Tracking change across versions of the same app — the core app-histories move — groups on the package name and sorts by version code:

history = (df.sort_values("version_code")
             .groupby("pkg")["ab"].apply(list))

The flows graph

Each *.flows.jsonl record contains a graph (nodes and links), a summary, and sankey edges ready for plotting libraries. Every link carries its evidence:

rec = json.loads(open("results/MyApp.flows.jsonl").read())
for link in rec["graph"]["links"]:
    if link["kind"] == "feeds":
        print(link["source"], "->", link["target"],
              link["score"], link["evidence"]["keywords"])

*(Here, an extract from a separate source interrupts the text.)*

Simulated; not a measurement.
{"material": "Cr(110) on YTaO₄(−111) (M′-fergusonite structure)", "family": "metal films on oxides and halides", "design": {"metal": "Cr(110)", "substrate": "YTaO4(-111)"}, "interface": "Cr(110) on YTaO₄(−111) (M′-fergusonite structure)", "metal_structure": "bcc", "model": "A clean film on a clean face, at 0 K. It is strained to a common cell with at least six of its atoms to a layer, and never to a smaller one or a multiple of that, even where the two lattices match, so it usually meets the face at many different sites. The work of adhesion is the work to part them, or twice the metal's surface energy if that is less. The contact angle follows from it by the Young–Dupré equation.", "method": "r²SCAN+rVV10 with PAW at 450 eV, in our DFT code. The learned potential PET-MAD searched for the face's reconstruction and the film's placing, and DFT relaxed the lowest that it found, with the ceramic's lower half held and the film's outer layers rigid. There is no dipole correction. Each material's crystal and surface energy, and an insulator's band edges, were calculated once beforehand, and aren't among this design's timed runs.", "check_against_measurements": {"summary": "The work of adhesion was compared with published wetting, mostly read at second hand (Harding 1970, Ogino 1973, Li 1992, Gladkikh 2015, and others). Nearly all is of liquid drops, whose works were divided by 0.78, the median ratio of the liquids' measured tensions to the calculated surface energies. On 46 pairs, changes were 0.73 J/m² off, against 0.84 for predicting none, but changes of substrate alone were no better than predicting none, and Fe, Co and Ni on silica came out about 1 J/m² too low. So the least change is supported only for a change of metal. A single contact angle, fitted to all pairs, does better, at 0.60. Pairs that reacted in the laboratory were left out, though some are allowed here, such as Ti on MgO. The angle was not scored, and the height and the barrier are unchecked. Three pairs that were found later, on Y₂O₃ and BaTiO₃, were missed by 0.4 to 0.6 J/m², and leave those figures nearly as they are. Only 16 of the listed crystals were compared, so the rest are unchecked, as are films of Sb, Bi and compounds.", "properties": {"work of adhesion": {"bar": "missed, with an error in a change of 0.73 J/m² where at most 0.45 was allowed, and 73% of signs right where 80% were needed", "least_change_taken_as_resolved": "0.8 J/m²"}}, "failed": {"a work of adhesion's change between two substrates": "an error in a change of 0.68 J/m², against a bar of 0.45 and 0.60 for predicting no change"}}, "warnings": ["This method makes chromium far too magnetic, with 2.4 to 2.8 μB inside test films and a lattice constant of 2.945 Å in our DFT code, and 2.7 μB and 2.950 Å for the crystal in VASP, against a measured 0.62 μB and 2.884 Å (as quoted by Harris-Lee et al. 2021, arXiv:2103.02532). Held nonmagnetic, in cells of other strains, its surface energy was a quarter higher, and its work to part about 0.1 J/m² higher on three oxides and 1.0 higher on one nitride. So its values needn't be real chromium's.", "The pair was screened for reactions by a potential with no spin, which can miss this metal's.", "There is no Hubbard U, and no spin unless the metal is a magnet, so electrons that pass to the oxide's cations are poorly described."], "work_of_adhesion_J_per_m2": 1.52, "work_to_part_J_per_m2": 1.52, "work_to_part_before_sides_relax_J_per_m2": 2.59, "work_to_part_by_PET_MAD_J_per_m2": 1.55, "given_back_as_sides_relax_J_per_m2": {"film": 0.14, "ceramic": 0.93}, "contact_angle_degrees": 121, "metal_surface_energy_J_per_m2": 3.13, "ceramic_surface_energy_mean_of_both_faces_J_per_m2": 1.17, "first_layer_above_highest_ceramic_atom_angstrom": 1.3, "first_layer_to_nearest_ceramic_atom": {"Cr–O": {"least_angstrom": 1.98, "mean_angstrom": 2.25, "film_atoms": 22, "film_atoms_near_the_least": 16, "near_means_within_angstrom": 0.35}, "Cr–Ta": {"least_angstrom": 2.81, "mean_angstrom": 3.38, "film_atoms": 22, "film_atoms_near_the_least": 9, "near_means_within_angstrom": 0.35}, "Cr–Y": {"least_angstrom": 2.99, "mean_angstrom": 3.45, "film_atoms": 22, 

0.2146], ["Ga", 0.5, 0.0, 0.2146], ["Ga", 0.6667, 0.3333, 0.2146], ["Ga", 0.8333, 0.6667, 0.2146], ["Ga", 0.8333, 0.1667, 0.2146], ["N", 0.1667, 0.6667, 0.2278], ["N", 0.3333, 1.0, 0.2278], ["N", 0.1667, 0.1667, 0.2278], ["N", 0.3333, 0.5, 0.2278], ["N", 0.5, 0.8333, 0.2278], ["N", 0.5, 0.3333, 0.2278], ["N", 0.6667, 0.6667, 0.2278], ["N", 0.8333, 1.0, 0.2278], ["N", 0.6667, 0.1667, 0.2278], ["N", 0.8333, 0.5, 0.2278], ["N", 0.0, 0.8333, 0.2278], ["N", 1.0, 0.3333, 0.2278], ["H", 0.3333, 1.0, 0.2489], ["H", 0.1667, 0.1667, 0.2489], ["H", 0.3333, 0.5, 0.2489], ["H", 0.5, 0.8333, 0.2489], ["H", 0.6667, 0.6667, 0.2489], ["H", 0.6667, 0.1667, 0.2489], ["H", 0.8333, 0.5, 0.2489], ["H", 0.0, 0.8333, 0.2489], ["H", 1.0, 0.3333, 0.2489], ["O", 0.7885, 0.1173, 0.8684], ["O", 0.9855, 0.112, 0.6652], ["O", 0.2471, 0.2062, 0.8758], ["O", 0.6589, 0.5878, 0.7583], ["O", 0.5192, 0.8695, 0.6565], ["Ge", 0.5289, 0.1442, 0.8422], ["O", 0.6091, 0.2708, 0.9622], ["O", 0.4621, 0.3613, 0.6637], ["O", 0.4634, 0.1553, 0.8734], ["Ge", 0.1915, 0.0122, 0.6302], ["O", 0.2293, 0.0546, 0.6652], ["O", 0.6445, 0.799, 0.961], ["O", 0.3615, 0.6762, 0.6187], ["Si", 0.8964, 0.8139, 0.6956], ["O", 0.0578, 0.5134, 0.6155], ["O", 0.3154, 0.673, 0.7129], ["Ge", 0.9821, 0.4897, 0.8986], ["O", 0.7603, 0.8919, 0.9066], ["O", 0.3343, 0.8997, 0.6928], ["O", 0.8057, 0.3433, 0.7781], ["O", 0.1187, 0.3252, 0.9598], ["O", 0.2826, 0.767, 0.8607], ["O", 0.7393, 0.5837, 0.9026], ["Ge", 0.809, 0.5681, 0.9339], ["O", 0.4605, 0.7161, 0.8369], ["Ge", 0.1163, 0.6633, 0.8013], ["O", 0.4099, 0.1792, 0.7097], ["Ge", 0.4042, 0.9244, 0.9349], ["O", 0.1274, 0.4902, 0.9128], ["O", 0.8527, 0.0744, 0.7143], ["O", 0.9786, 0.245, 0.7698], ["O", 0.1181, 0.7386, 0.7193], ["O", 0.5787, 0.168, 0.7521], ["Si", 0.3866, 0.8098, 0.8347], ["O", 0.9465, 0.7373, 0.9376], ["O", 0.7047, 0.4203, 0.7325], ["O", 0.0021, 0.3446, 0.6623], ["O", 0.5738, 0.0365, 0.6139], ["O", 0.4303, 0.9033, 0.969], ["Ge", 0.1996, 0.8367, 0.7491], ["O", 0.6378, 0.7877, 0.619], ["O", 0.5232, 0.8998, 0.9157], ["O", 0.3494, 0.2261, 0.9647], ["O", 0.682, 0.7725, 0.8014], ["O", 0.9687, 0.176, 0.9161], ["Si", 0.7316, 0.3082, 0.7477], ["O", 0.4517, 0.4572, 0.6135], ["Ge", 0.1218, 0.0298, 0.8795], ["Ge", 0.4699, 0.3444, 0.7979], ["Ge", 0.0297, 0.5048, 0.6501], ["O", 0.4883, 0.4969, 0.8095], ["O", 0.4733, 0.6898, 0.7567], ["Ge", 0.1178, 0.7528, 0.8604], ["O", 0.6888, 0.5972, 0.6565], ["O", 0.9557, 0.7908, 0.6673], ["Si", 0.0068, 0.1027, 0.6971], ["O", 0.2341, 0.8093, 0.9226], ["Ge", 0.6399, 0.729, 0.7673], ["O", 0.0228, 0.5242, 0.964], ["Ge", 0.151, 0.5002, 0.9486], ["Ge", 0.5796, 0.6657, 0.8284], ["Si", 0.4981, 0.7346, 0.6379], ["Ge", 0.8538, 0.6398, 0.6467], ["Si", 0.4303, 0.7742, 0.7351], ["O", 0.9693, 0.0219, 0.8681], ["O", 0.2528, 0.0144, 0.7542], ["Ge", 0.9545, 0.2381, 0.7347], ["O", 0.6837, 0.6917, 0.8563], ["Si", 0.8412, 0.2589, 0.8508], ["O", 0.9978, 0.0479, 0.9619], ["Ge", 0.607, 0.8104, 0.9271], ["Si", 0.5893, 0.0304, 0.6463], ["Si", 0.9407, 0.3388, 0.7914], ["Si", 0.227, 0.7339, 0.6963], ["Ge", 0.3743, 0.0646, 0.6817], ["O", 0.4222, 0.2988, 0.7641], ["O", 0.8409, 0.1692, 0.9627], ["O", 0.179, 0.9269, 0.9676], ["O", 0.5704, 0.5338, 0.7058], ["O", 0.934, 0.1946, 0.6147], ["O", 0.8431, 0.4363, 0.9213], ["O", 0.9146, 0.2647, 0.8209], ["O", 0.6432, 0.3509, 0.6172], ["O", 0.0251, 0.6592, 0.8306], ["O", 0.1227, 0.9939, 0.914], ["O", 0.4725, 0.6188, 0.6626], ["Ge", 0.8661, 0.0515, 0.8913], ["O", 0.843, 0.2991, 0.7267], ["O", 0.3156, 0.6152, 0.9609], ["O", 0.094, 0.247, 0.7155], ["O", 0.4948, 0.4392, 0.8688], ["O", 0.8794, 0.5083, 0.6599], ["O", 0.5186, 0.647, 0.9095], ["O", 0.4231, 0.0869, 0.9278], ["O", 0.5716, 0.8916, 0.7191], ["O", 0.0175, 0.6566, 0.8877], ["O", 0.5206, 0.1163, 0.6615], ["O", 0.0739, 0.495, 0.7911], ["Si", 0.7234, 0.9097, 0.718], ["O", 0.7041, 0.267, 0.8409], ["Ge", 0.1181, 0.8636, 0.9351], ["O", 0.4952, 0.9785, 0.8329], ["Si", 0.9155, 0.1917, 0.6473], ["O", 0.0174, 0.9691, 0.7072], ["O", 0.1499, 0.9227, 0.8568], ["O", 0.9485, 0.3943, 0.868], ["O", 0.7288, 0.5559, 0.9655], ["O", 0.1607, 0.6428, 0.6695], ["Ge", 0.4882, 0.3375, 0.6286], ["Ge", 0.4155, 0.1545, 0.7448], ["Ge", 0.4201, 0.2792, 0.8863], ["O", 0.0773, 0.7435, 0.7746], ["O", 0.3467, 0.1706, 0.6158], ["O", 0.2956, 0.7638, 0.8063], ["O", 0.7527, 0.114, 0.6557], ["O", 0.4579, 0.2061, 0.8153], ["O", 0.8431, 0.685, 0.7171], ["O", 0.8976, 0.6873, 0.6136], ["Ge", 0.6068, 0.594, 0.8874], ["O", 0.0497, 0.0177, 0.6175], ["O", 0.7587, 0.8363, 0.6931], ["Si", 0.9747, 0.1692, 0.9498], ["O", 0.4844, 0.3343, 0.9193], ["Si", 0.6932, 0.5572, 0.7271], ["Si", 0.5423, 0.5282, 0.6722], ["Si", 0.4689, 0.2294, 0.9453], ["O", 0.7607, 0.8732, 0.7482], ["O", 0.3653, 0.8528, 0.7525], ["O", 0.2081, 0.8747, 0.6179]]}, "definitions": "The barrier for holes is the channel's valence edge less the insulator's, and that for electrons is the insulator's conduction edge less the channel's. By our own rule, the glass's valence edge passes over one filled level for every 20 anions, which in oxides usually puts it 0.2 to 0.7 eV under the highest, and with nitrogen can put it further. Its conduction edge passes over up to as many empty levels that are spread over fewer than ten atoms.", "run_times": ["r²SCAN and HSE06 on the channel's crystal (4 atoms): 11 s on 16 vCPUs (Intel Xeon).", "melt, quench and vibrations of the glass with PET-MAD, 6 runs (114 atoms): 2,387 to 2,602 s each on 4 vCPUs (AMD EPYC).", "r²SCAN relaxation of the glass in the DFT code, 6 runs (114 atoms): 89 to 183 s each on 16 vCPUs (AMD EPYC).", "levels of the glass in the DFT code, once with HSE06 and twice with dielectric-dependent PBE0, 6 runs (114 atoms): 333 to 648 s each on 16 vCPUs (AMD EPYC, Intel Xeon).", "melt and quench of the insulator on the channel with PET-MAD, 10 runs (297 atoms): 989 to 3,298 s each on 16 vCPUs (AMD EPYC, Intel Xeon).", "r²SCAN relaxation of the stack in the DFT code, 10 runs (387 atoms): 531 to 1,775 s each on 16 vCPUs (AMD EPYC, Intel Xeon)."]}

The score is an evidence count, not a probability: a link backed by an API reference, two keywords, and a corroborating permission scores higher than one backed by a single keyword, and the evidence lists let you audit exactly why a link exists. When reporting findings, audit a sample of links by hand first.

Errors and skips

A failed app produces <app>.<workflow>.error.jsonl containing the input path and a traceback, rather than halting the batch. Count and inspect them before analysis:

ls results/*.error.jsonl | wc -l

A healthy corpus run ends with a summary line on stderr, e.g. done: {'ok': 9961, 'skipped': 0, 'error': 39}. Skipped means an output file already existed (resume behaviour); errors deserve a look — malformed APKs and truncated downloads are the usual causes.